#1 Data Analytics Program in India
₹2,499₹1,499Enroll Now
Module 7
6 min read

Multiple Regression

Predict using multiple variables at once

What You'll Learn

  • Using multiple predictors
  • Interpreting coefficients
  • Adjusted R-squared
  • Multicollinearity problem

What is Multiple Regression?

Multiple Regression Equation

Simple regression: Price = 50000 + 100(Square Feet)

Multiple regression: Price = 30000 + 100(Sqft) + 5000(Bedrooms) - 500(Age)

Why?

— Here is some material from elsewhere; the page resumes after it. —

species' change to the vacuum level. A line also depends on its structure: bonds 0.02 Å shorter moved one molecule's Hf 4f by 0.22 eV.", "not_calculated": "The lines of 2 further sorts of atom in or beside the species.", "substrate": {"about": "Its own lines are of a hole on one atom near the clean slab's middle, which is only 6 Å under its outermost atoms, moved by their initial-state shifts to the mean of that element's atoms there.", "binding_energy_eV": {"Hf 4f7/2": {"r²SCAN": 20.53, "HSE06": 20.5, "PBEsol": 20.19}, "O 1s": {"r²SCAN": 534.35, "HSE06": 534.35, "PBEsol": 534.51}}, "standard_deviation_of_those_atoms'_levels_in_r²SCAN_eV": {"Hf": 0.2, "O": 0.3}, "electronic_permittivity_in_the_slab's_middle_in_r²SCAN": 4.4, "change_of_the_vacuum_level_from_the_clean_face's_in_r²SCAN_eV": -0.4}, "lines": [{"line": "Si 2p3/2", "atom": "Si1", "which_is": "Si in Si(OEt)4, bonded to 4 O, and to O of the surface", "atoms_like_it_with_itself": 1, "bond_lengths_ang": {"O": [1.64, 1.68, 1.72, 1.72], "surface O": [1.88]}, "height_over_the_clean_face's_outermost_heavy_atom_ang": -0.1, "binding_energy_eV": {"r²SCAN": 107.6, "HSE06": 107.68, "PBEsol": 107.31}, "shifts": [{"from": "free Si(OEt)4's Si bonded to 4 O", "eV": {"r²SCAN": 0.1, "HSE06": 0.13, "PBEsol": -0.05}, "initial-state_part_in_r²SCAN_eV": 1.3, "final-state_part_in_r²SCAN_eV": -1.2}], "in_r²SCAN": {"bader_charge_without_and_with_the_hole_e": [3.21, 3.35], "species'_gain_of_bader_electrons_with_the_hole": 0.23, "correction_for_the_hole's_images_already_included_eV": 2.95}}, {"line": "O 1s", "atom": "O2", "which_is": "O in Si(OEt)4, bonded to C and Si, and to Hf of the surface", "atoms_like_it_with_itself": 2, "bond_lengths_ang": {"C": [1.45], "Si": [1.72], "surface Hf": [2.33]}, "height_over_the_clean_face's_outermost_heavy_atom_ang": -0.3, "binding_energy_eV": {"r²SCAN": 537.27, "HSE06": 537.29, "PBEsol": 537.29}, "shifts": [{"from": "the substrate's own line", "eV": {"r²SCAN": 2.92, "HSE06": 2.94, "PBEsol": 2.78}, "initial-state_part_in_r²SCAN_eV": 1.93, "final-state_part_in_r²SCAN_eV": 0.99}, {"from": "free Si(OEt)4's O bonded to C and Si", "eV": {"r²SCAN": -0.29, "HSE06": -0.26, "PBEsol": -0.38}, "initial-state_part_in_r²SCAN_eV": 1.12, "final-state_part_in_r²SCAN_eV": -1.41}], "in_r²SCAN": {"bader_charge_without_and_with_the_hole_e": [-1.38, -0.81], "species'_gain_of_bader_electrons_with_the_hole": 0.15, "range_of_the_like_atoms'_initial-state_shifts_from_this_one_eV": [0.0, 0.11], "correction_for_the_hole's_images_already_included_eV": 2.94}}, {"line": "C 1s", "atom": "C3", "which_is": "C in Si(OEt)4, bonded to 2 H, O and C", "atoms_like_it_with_itself": 4, "bond_lengths_ang": {"H": [1.09, 1.09], "O": [1.45], "C": [1.51]}, "height_over_the_clean_face's_outermost_heavy_atom_ang": 0.8, "binding_energy_eV": {"r²SCAN": 291.13, "HSE06": 291.21, "PBEsol": 291.04}, "shifts": [{"from": "free Si(OEt)4's C bonded to 2 H, O and C", "eV": {"r²SCAN": -0.87, "HSE06": -0.83, "PBEsol": -0.95}, "initial-state_part_in_r²SCAN_eV": 0.29, "final-state_part_in_r²SCAN_eV": -1.16}], "in_r²SCAN": {"bader_charge_without_and_with_the_hole_e": [0.46, -0.62], "species'_gain_of_bader_electrons_with_the_hole": 0.13, "range_of_the_like_atoms'_initial-state_shifts_from_this_one_eV": [-0.09, 0.27], "correction_for_the_hole's_images_already_included_eV": 3.02}}, {"line": "O 1s", "atom": "O4", "which_is": "O in Si(OEt)4, bonded to C and Si", "atoms_like_it_with_itself": 1, "bond_lengths_ang": {"C": [1.41], "Si": [1.68]}, "height_over_the_clean_face's_outermost_heavy_atom_ang": 1.2, "binding_energy_eV": {"r²SCAN": 536.44, "HSE06": 536.45, "PBEsol": 536.52}, "shifts": [{"from": "the substrate's own line", "eV": {"r²SCAN": 2.09, "HSE06": 2.1, "PBEsol": 2.01}, "initial-state_part_in_r²SCAN_eV": 0.63, "final-state_part_in_r²SCAN_eV": 1.46}, {"from": "free Si(OEt)4's O bonded to C and Si", "eV": {"r²SCAN": -1.12, "HSE06": -1.09, "PBEsol": -1.14}, "initial-state_part_in_r²SCAN_eV": -0.18, "final-state_part_in_r²SCAN_eV": -0.94}], "in_r²SCAN": {"bader_charge_without_and_with_the_hole_e": [-1.37, -0.78], "species'_gain_of_bader_electrons_with_the_hole": 0.11, "correction_for_the_hole's_images_already_included_eV": 3.14}}, {"line": "O 1s", "atom": "O5", "which_is": "O in Si(OEt)4, bonded to C and Si", "atoms_like_it_with_itself": 1, "bond_lengths_ang": {"C": [1.42], "Si": [1.64]}, "height_over_the_clean_face's_outermost_heavy_atom_ang": 0.6, "binding_energy_eV": {"r²SCAN": 536.8, "HSE06": 536.81, "PBEsol": 536.83}, "shifts": [{"from": "the substrate's own line", "eV": {"r²SCAN": 2.46, "HSE06": 2.47, "PBEsol": 2.32}, "initial-state_part_in_r²SCAN_eV": 1.07, "final-state_part_in_r²SCAN_eV": 1.39}, {"from": "free Si(OEt)4's O bonded to C and Si", "eV": {"r²SCAN": -0.75, "HSE06": -0.73, "PBEsol": -0.83}, "initial-state_part_in_r²SCAN_eV": 0.26, "final-state_part_in_r²SCAN_eV": -1.01}], "in_r²SCAN": {"bader_charge_without_and_with_the_hole_e": [-1.4, -0.79], "species'_gain_of_bader_electrons_with_the_hole": 0.11, "correction_for_the_hole's_images_already_included_eV": 3.01}}, {"line": "C 1s", "atom": "C6", "which_is": "C in Si(OEt)4, bonded to 3 H and C", "atoms_like_it_with_itself": 4, "bond_lengths_ang": {"H": [1.09, 1.09, 1.09], "C": [1.51]}, "height_over_the_clean_face's_outermost_heavy_atom_ang": 1.2, "binding_energy_eV": {"r²SCAN": 289.69, "HSE06": 289.75, "PBEsol": 289.64}, "shifts": [{"from": "free Si(OEt)4's C bonded to 3 H and C", "eV": {"r²SCAN": -0.74, "HSE06": -0.7, "PBEsol": -0.81}, "initial-state_part_in_r²SCAN_eV": 0.32, "final-state_part_in_r²SCAN_eV": -1.06}], "in_r²SCAN": {"bader_charge_without_and_with_the_hole_e": [-0.06, -1.14], "species'_gain_of_bader_electrons_with_the_hole": 0.09, "range_of_the_like_atoms'_initial-state_shifts_from_this_one_eV": [-0.07, 0.32], "correction_for_the_hole's_images_already_included_eV": 3.08}}, {"line": "Hf 4f7/2", "atom": "Hf7", "which_is": "surface Hf bonded to 6 O, and to O of the species", "atoms_like_it_with_itself": 1, "bond_lengths_ang": {"O": [1.98, 2.04, 2.08, 2.2, 2.21, 2.39], "species O": [2.25]}, "height_over_the_clean_face's_outermost_heavy_atom_ang": -3.3, "binding_energy_eV": {"r²SCAN": 20.99, "HSE06": 21.0, "PBEsol": 20.62}, "shifts": [{"from": "the substrate's own line", "eV": {"r²SCAN": 0.46, "HSE06": 0.5, "PBEsol": 0.43}, "initial-state_part_in_r²SCAN_eV": 0.42, "final-state_part_in_r²SCAN_eV": 0.04}], "in_r²SCAN": {"bader_charge_without_and_with_the_hole_e": [2.65, 2.79], "correction_for_the_hole's_images_already_included_eV": 2.58}}, {"line": "O 1s", "atom": "O8", "which_is": "surface O bonded to H and 2 Hf, and to Si of the species", "atoms_like_it_with_itself": 1, "bond_lengths_ang": {"H": [0.97], "Hf": [2.21, 2.58], "species Si": [1.88]}, "height_over_the_clean_face's_outermost_heavy_atom_ang": -1.8, "binding_energy_eV": {"r²SCAN": 537.27, "HSE06": 537.28, "PBEsol": 537.23}, "shifts": [{"from": "the substrate's own line", "eV": {"r²SCAN": 2.92, "HSE06": 2.93, "PBEsol": 2.72}, "initial-state_part_in_r²SCAN_eV": 1.84, "final-state_part_in_r²SCAN_eV": 1.08}], "in_r²SCAN": {"bader_charge_without_and_with_the_hole_e": [-1.4, -0.92], "correction_for_the_hole's_images_already_included_eV": 2.75}}, {"line": "Hf 4f7/2", "atom": "Hf9", "which_is": "surface Hf bonded to 7 O, and to O of the species", "atoms_like_it_with_itself": 1, "bond_lengths_ang": {"O": "2.02 to 2.58", "species O": [2.33]}, "height_over_the_clean_face's_outermost_heavy_atom_ang": -2.5, "binding_energy_eV": {"r²SCAN": 21.09, "HSE06": 21.11, "PBEsol": 20.69}, "shifts": [{"from": "the substrate's own line", "eV": {"r²SCAN": 0.56, "HSE06": 0.61, "PBEsol": 0.5}, "initial-state_part_in_r²SCAN_eV": 0.48, "final-state_part_in_r²SCAN_eV": 0.08}], "in_r²SCAN": {"bader_charge_without_and_with_the_hole_e": [2.67, 2.82], "correction_for_the_hole's_images_already_included_eV": 2.64}}, {"line": "O 1s", "atom": "O10", "which_is": "surface O bonded to 3 Hf", "atoms_like_it_with_itself": 1, "bond_lengths_ang": {"Hf": [2.02, 2.02, 2.12]}, "height_over_the_clean_face's_outermost_heavy_atom_ang": -3.9, "binding_energy_eV": {"r²SCAN": 534.11, "HSE06": 534.1, "PBEsol": 534.27}, "shifts": [{"from": "the substrate's own line", "eV": {"r²SCAN": -0.24, "HSE06": -0.25, "PBEsol": -0.24}, "initial-state_part_in_r²SCAN_eV": -0.33, "final-state_part_in_r²SCAN_eV": 0.09}], "in_r²SCAN": {"bader_charge_without_and_with_the_hole_e": [-1.25, -0.77], "correction_for_the_hole's_images_already_included_eV": 2.56}}], "agreement_of_the_functionals": {"shifts_whose_sign_they_agree_on": 12, "shifts_whose_sign_they_disagree_on": 0, "other_shifts_within_0.1_eV_of_zero_in_one_or_more": 1, "their_mean_span": "0.11 eV, or 9% of the shifts' mean size"}, "clean_face's_top_atoms'_binding_energies_in_r²SCAN_eV": ["O bonded to H and 2 Hf, 2.6 Å deep: 535.39", "O bonded to H and 2 Hf, 1.3 Å deep: 536.52", "Hf bonded to 6 O, 3.3 Å deep: 20.79", "O bonded to H and Hf, 1.5 Å deep: 535.20", "Hf bonded to 7 O, 3.3 Å deep: 20.74", "O bonded to 3 Hf, 3.4 Å deep: 534.43", "O bonded to 4 Hf, 3.5 Å deep: 533.94", "O bonded to 4 Hf, 3.2 Å deep: 534.44"], "structure": {"about": "In Å, with z along the outward normal. The atoms with lines are numbered, and the rest of the species and the slab's nearest atoms follow.", "cell_ang": [[11.045, 0.0, 0.0], [-0.301, 10.819, 0.0], [0.0, 0.0, 27.0]], "atoms": ["Si1 0.00 0.00 0.00", "O2 -1.46 0.88 -0.15", "C3 -2.01 1.72 0.89", "O4 0.64 0.84 1.30", "O5 0.00 -1.45 0.75", "C6 -2.05 -2.62 1.32", "Hf7 1.04 -0.24 -3.14", "O8 -0.54 -0.70 -1.66", "Hf9 -2.20 1.16 -2.35", "O10 -3.04 2.29 -3.79", "C -2.94 0.94 1.79", "H -2.43 0.13 2.30", "H -3.76 0.51 1.21", "H -3.37 1.61 2.54", "H -1.18 2.14 1.46", "H -2.54 2.53 0.40", "C 1.82 0.06 3.26", "C 0.50 0.53 2.68", "H 1.72 -0.13 4.33", "H 2.13 -0.86 2.77", "H 2.59 0.81 3.11", "H -0.26 -0.24 2.83", "H 0.16 1.44 3.20", "C -0.72 -2.67 0.59", "H -1.90 -2.30 2.36", "H -2.73 -1.91 0.85", "H -2.49 -3.61 1.34", "H -0.09 -3.46 1.00", "H -0.87 -2.91 -0.47", "C 3.56 0.70 -0.13", "C 2.36 1.42 -0.70", "O 1.29 0.49 -1.03", "H 3.98 0.00 -0.86", "H 4.32 1.44 0.14", "H 3.28 0.16 0.78", "H 1.97 2.15 0.01", "H 2.61 1.92 -1.64", "H -1.18 -1.43 -1.69", "O 0.15 -0.83 -4.81", "Hf -4.90 2.85 -3.24", "O 1.99 1.30 -4.07", "O -2.40 -0.29 -3.79", "O -0.36 1.45 -3.25", "O 3.05 -0.77 -3.03", "H -3.65 -3.71 -0.42", "Hf -2.79 3.48 -5.53", "H -1.82 4.52 0.99", "O -1.49 3.18 -1.66", "O -3.96 2.20 -1.40", "O -3.44 -0.66 -1.69", "O -2.44 5.02 0.46", "O 1.37 -2.59 -3.44", "H -4.53 1.61 -0.89", "O -1.09 -4.09 -2.63", "H -4.03 -0.70 -0.93", "H -0.63 3.14 -2.08", "O -4.78 3.65 -5.18", "O -2.54 1.61 -6.30", "O -3.54 4.77 -2.97", "O -1.04 3.91 -4.72", "O -3.55 -4.29 -1.18"]}, "run_times": ["the ground state of a slab in VASP, in PBEsol and then r²SCAN and then HSE06, with its answer to a field (138 atoms): 3,029 s on 16 vCPUs (AMD EPYC).", "a core hole of a slab in VASP, in PBEsol and then r²SCAN and then HSE06, 10 runs (138 atoms): 1,433 to 2,457 s each on 16 vCPUs (AMD EPYC, Intel Xeon)."]}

More accurate predictions!

Interpreting Coefficients

Example: Salary = 40000 + 3000(Experience) + 5000(Education)

Meaning:

  • Each year experience → +$3000 (holding education constant)
  • Each education level → +$5000 (holding experience constant)

Key phrase: "Holding other variables constant"

Adjusted R-Squared

Problem: Regular R² always increases when adding variables

Solution: Adjusted R² penalizes adding useless predictors

Use it to compare models:

  • Model A: 2 predictors, Adj R² = 0.75
  • Model B: 5 predictors, Adj R² = 0.72 → Model A is better!

Multicollinearity

Multicollinearity Problem

What: When predictors are highly correlated

Example: Using both "Height in inches" and "Height in cm"

Problem:

  • Unstable coefficients
  • Hard to interpret

Detection:

  • Check correlation between predictors
  • Use VIF (Variance Inflation Factor)
  • VIF > 10 = Problem!

Fix: Remove one of the correlated variables

Categorical Variables

Can't use categories directly!

Solution: Dummy variables (0 or 1)

Example: Gender: Male = 0, Female = 1

Multiple categories: Region (North, South, West) → Create 2 dummies:

  • North: 1 if North, 0 otherwise
  • South: 1 if South, 0 otherwise
  • West: Both = 0 (reference group)

Real Example

Predicting house prices:

Price = 50000 + 100(Sqft) + 10000(Bedrooms) - 1000(Age) + 20000(Urban)

Interpretation:

  • +100 sqft → +$10,000
  • +1 bedroom → +$10,000
  • +1 year old → -$1,000
  • Urban location → +$20,000 vs rural

Practice Exercise

Dataset: Predict test scores using:

  • Study hours (0-10)
  • Sleep hours (4-10)
  • Previous test score (0-100)

Questions:

  1. Write the regression equation
  2. Interpret each coefficient
  3. What if study hours and previous score are highly correlated?
  4. How would you check model quality?

Next Steps

Learn about Interpreting Results!

Tip: Start simple, add complexity only when needed!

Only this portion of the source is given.